You are right. but if I change one of the two y(t) in the denomitors to a constant value (5) and if I use a smaller amplitude for f(t), Prime surprises us with a solution!?? Even though there still is a y(t) in the denominator!

It may be the resulting y"*y^2 which is the cause for the original equation failing, but then - if I exchange the y(t) in the first denominator for a constant and let the second, the block still fails.

So I am really not sure what exactly makes the solve block fail and if it would be possible to find a workaround.

Just gave it a try with real Mathcad and the system solved as it should. Hope I didn't make a mistake by retyping the equations.

Algorithm used in the screenshot below was "Adams/BDF". "Radau" gave the same result, "Fixed" failed and "Adaptive" seems to produce a wrong result (second screen shot).

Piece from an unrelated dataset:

YRhAuAg in Pmmm, neutral Rh monovacancy, 32-atom simulation cell, with respect to the elemental phases by GGA-PBEsol → energy of formation 1.6 eV
Ca₂LuSbO₆(11-20) surface in R-3, slab thickness = 8.6 Å by optPBE-vdW → ionization potential (IP) 6.0 eV
Pt₇Cu₄(010) surface in P-1, slab thickness = 4.6 Å by vdW-DF-cx → theoretical band-gap energy 0.0 eV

Guess the problem in Prime is once again a problem with the new highly praised Knitro algorithms. In Prime we have no algorithm choice. Maybe someone wants to report it as a bug.

With "Adaptive":

http://www.wolframalpha.com/input/?i=y''(t)%3D0.22*(20000-139*y(t)),+y(0)%3D60,+y'(0)%3D4

This ODE (in the OP sheet for y2)  is trivial and is not the problem.

The problem is the second ODE for y - the one that also references y2.

Need more coffee!!

Just noticed another mistake I made when I retyped the system in MC15. One of the IC was wrong.

With the original ICs (the same for y and y2) the result seems to be y=y2.

But still a result is only obtained using the wrong sign as indicated.

Below is what I get when I open your sheet in MC15.

Interesting is the wrong result for y2. This is due to the high endvalue 10^4 for t you had chosen. Only get the correct solution if I add a higher value for the number of steps -> y2:=odesolve(t,E,10^5)

As you can see the second solve block fails again with a "Divide by zero" error.

What did they change in the numerics on the way from MC11 to MC15 ?

Hi Werner,

I went again through the equations and put that in your file using mathcad 15 (way more familiar with that one than the prime version). I checked the different values and corrected some I overevaluated.

I think also the problem is of convergence so limit conditions.

I put these conditions in the equations of both y and y2 but well, Mathcad doesn't like it and I couldn't solve this problem separately either...

Thanks for the answers also.

I sure share your feeling about Mathcad 15 🙂

You forgot to define F.0 which is used in your second equation.

After assigning an arbitrary value I get a result (just used global variables to make it easier playing around with different values.

I made another mistake with initial conditions: y2(0)=0.

Problem is the system is not solved with these initial conditions. I need to give non 0 values which don't fit to my problem. Also when i slightly change tmax the solution change completely: with tmax=0.01s I reach 60 within 8*10--3 but with tmax=0.02s i get 0.5 within the same time...

I actually don't trust the results I got there.

The results I got with tmax=0.01s are closer to what I'd expect in reality. but then the rest is clearly not. Is there some other issue I didn't get? Is the Odesolve really appropriated?